Figure contains an axes object. The axes object with ylabel Number of Observations contains 2 objects of type bar. These objects represent Normal Network, Robust Network.

Compare Perturbation Values

Compare the number of verified results as the perturbation value changes. Create lower and upper bounds for each image for a range of perturbation values. To reduce computation time, specify multiple pairs of input bounds in a single call to the verifyNetworkRobustness function.

numToVerify = 50;
X = X(:,:,:,1:numToVerify);
T = T(1:numToVerify);

perturbationRange = 0:0.01:0.1;

XLower = [];
XUpper = [];
TRange = [];

j = 1;
for i = 1:numel(perturbationRange)
    idxRange = j:(j+numToVerify-1);

    perturbationRangeIdx(i,1) = idxRange(1);
    perturbationRangeIdx(i,2) = idxRange(end);

    XLower(:,:,:,idxRange) = X - perturbationRange(i);
    XUpper(:,:,:,idxRange) = X + perturbationRange(i);

    TRange(idxRange) = T;
    j = j + numToVerify;
end

XLower = dlarray(XLower,"SSCB");
XUpper = dlarray(XUpper,"SSCB");

Verify the robustness of both networks for each pair of input lower and upper bounds.

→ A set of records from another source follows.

VAsI (P3m1)

The starting structure is that of VTe2 (P-3m1), with Te replaced by equal parts of As and I in one ordered arrangement.

How was it computed?
VASP relaxed the cell in rev-vdW-DF2, with PBE PAW potentials (V_sv, As, I), a 500 eV cutoff, Gaussian smearing of 0.1 eV. That geometry also served for SCAN (GPAW).

Computing times, on virtual CPUs of a shared server
Method | k-points | One run
rev-vdW-DF2 (VASP) | 11×11×6 | not given
SCAN (GPAW) | 11×11×6 | 2 min on 4 CPUs
One run is the wall time to compute the 3-atom cell from scratch, at fixed geometry with those k-points, plus any analysis of its bands, orbitals and charges, which differs between methods.

The density of states is a broadened average over interpolated bands, and can be 20% or more from the value at the Fermi level itself. The formation energy's elemental references include the I2 molecule. The Fermi velocity is from interpolated bands, which at times puts it 10 to 20% too low. Bulk VAsI was computed with parallel spins. At its relaxed geometry under PBE+D3(BJ), the lower of two antiparallel starts ends about 35 meV per magnetic atom higher, and no other order was tried.

Where are the atoms?
{"space_group": "P3m1 (No. 156)", "abc_angstrom": [3.655, 3.655, 6.098], "angles": [90, 90, 120], "sites": [["V", "1a", 0, 0, 0.9666], ["As", "1c", 0.6667, 0.3333, 0.7608], ["I", "1b", 0.3333, 0.6667, 0.2726]]}

What does the calculation predict?
Property | rev-vdW-DF2 | SCAN
Formation energy (eV/atom) | −0.237 | n/a
Spin moment per atom (μB) | 0.33 | 0.34
Volume per atom (Å³) | 23.52 | n/a
Density of states at E_F (states/eV per atom) | 1.13 | 0.88
Mean Fermi velocity (10⁵ m/s) | 1.0 | 1.3

It has no band gap in rev-vdW-DF2, and the states at the Fermi level are mainly V d.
B4N2PAs (Pmm2)

B4N2PAs was derived from In4N2PAs (Pmm2; itself made from InP by substitution) by replacing In by B.

r2SCAN: meta-GGA DFT (our DFT code), gave the structure
HSE06: hybrid DFT (our DFT code), at the r2SCAN geometry

Computing times, on virtual CPUs of a shared AMD EPYC server
Method | k-points | One run
r2SCAN (our DFT code) | 9×4×6 | 29 s on 1 CPU
r2SCAN (VASP) | 9×4×6 | not given
r2SCAN+rVV10 (VASP) | 9×4×6 | not given
TM (VASP) | 9×4×6 | not given
HSE06 (our DFT code) | 9×4×6 | 49 s on 2 CPUs
Hartree-Fock+SOC (our DFT code) | 5×3×4 | 3.3 min on 2 CPUs
One run is the wall time to compute the 8-atom cell from scratch, at fixed geometry with those k-points, plus any analysis of its bands, orbitals and charges, which differs between methods.

The formation energy's elemental references include orthorhombic P. For the thermal conductivity, force constants were fitted to randomly displaced supercells, with k-meshes of their own, for the phonons' Boltzmann equation with three-phonon, four-phonon and isotope scattering. The crystal is perfect, ordered and at its 0 K volume, and conduction and scattering by electrons are left out. With r2SCAN or PBEsol, half of about 90 measured crystals came within a fifth and nine in ten within a factor of 2, not counting the softest and most anharmonic, for which no value is given. A random alloy can conduct several times less than an ordered one, and tens of times less if its masses differ widely.

{"space_group": "Pmm2 (No. 25)", "abc_angstrom": [2.946, 5.891, 4.205], "angles": [90, 90, 90], "sites": [["N", "2h", 0.5, 0.2541, 0.7501], ["P", "1b", 0, 0.5, 0.2478], ["As", "1a", 0, 0, 0.2519], ["B", "2g", 0, 0.2578, 0.9534], ["B", "1d", 0.5, 0.5, 0.536], ["B", "1c", 0.5, 0, 0.5573]]}

Method | Band gap (eV) | Formation energy (eV/atom) | Volume per atom (Å³) | Mean lattice thermal conductivity at 300 K (W/(m K))
r2SCAN | 0.24 | −0.138 | 9.12 | 39.9
HSE06 | 0.83 | n/a | n/a | n/a

The r2SCAN gap is so narrow that the bands may be crossed or inverted. Hartree-Fock typically makes a semiconductor's gap 5.9 eV too wide. Hartree-Fock+SOC in our DFT code disagrees on the band gap, giving 7.05 eV. LDA in the program VASP disagrees on the formation energy, giving −0.284 eV/atom.

At 0 K, r2SCAN finds no imaginary vibration at the zone centre.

result = verifyNetworkRobustness(net,XLower,XUpper,TRange);
resultRobust = verifyNetworkRobustness(netRobust,XLower,XUpper,TRange);

Find the number of verified results for each perturbation value.

numVerified = [];
numVerifiedRobust = [];

for i = 1:numel(perturbationRange)
    range = perturbationRangeIdx(i,:);

    numVerified(i) = sum(result(range(1):range(2)) == "verified");
    numVerifiedRobust(i) = sum(resultRobust(range(1):range(2)) == "verified");
end

Plot the results. As the perturbation increases, the number of observations returning verified decreases for both networks.

figure
plot(perturbationRange,numVerified,"*-")
hold on
plot(perturbationRange,numVerifiedRobust,"*-")
hold off

legend(["Normal Network","Robust Network"])
xlabel("Perturbation")
ylabel("Number of verified Results")

Figure contains an axes object. The axes object with xlabel Perturbation, ylabel Number of verified Results contains 2 objects of type line. These objects represent Normal Network, Robust Network.

References

[1] Goodfellow, Ian J., Jonathon Shlens, and Christian Szegedy. “Explaining and Harnessing Adversarial Examples.” Preprint, submitted March 20, 2015. https://arxiv.org/abs/1412.6572.

[2] Singh, Gagandeep, Timon Gehr, Markus Püschel, and Martin Vechev. “An Abstract Domain for Certifying Neural Networks.” Proceedings of the ACM on Programming Languages 3, no. POPL (January 2, 2019): 1–30. https://doi.org/10.1145/3290354.

[3] Madry, Aleksander, Aleksandar Makelov, Ludwig Schmidt, Dimitris Tsipras, and Adrian Vladu. “Towards Deep Learning Models Resistant to Adversarial Attacks.” Preprint, submitted September 4, 2019. https://arxiv.org/abs/1706.06083.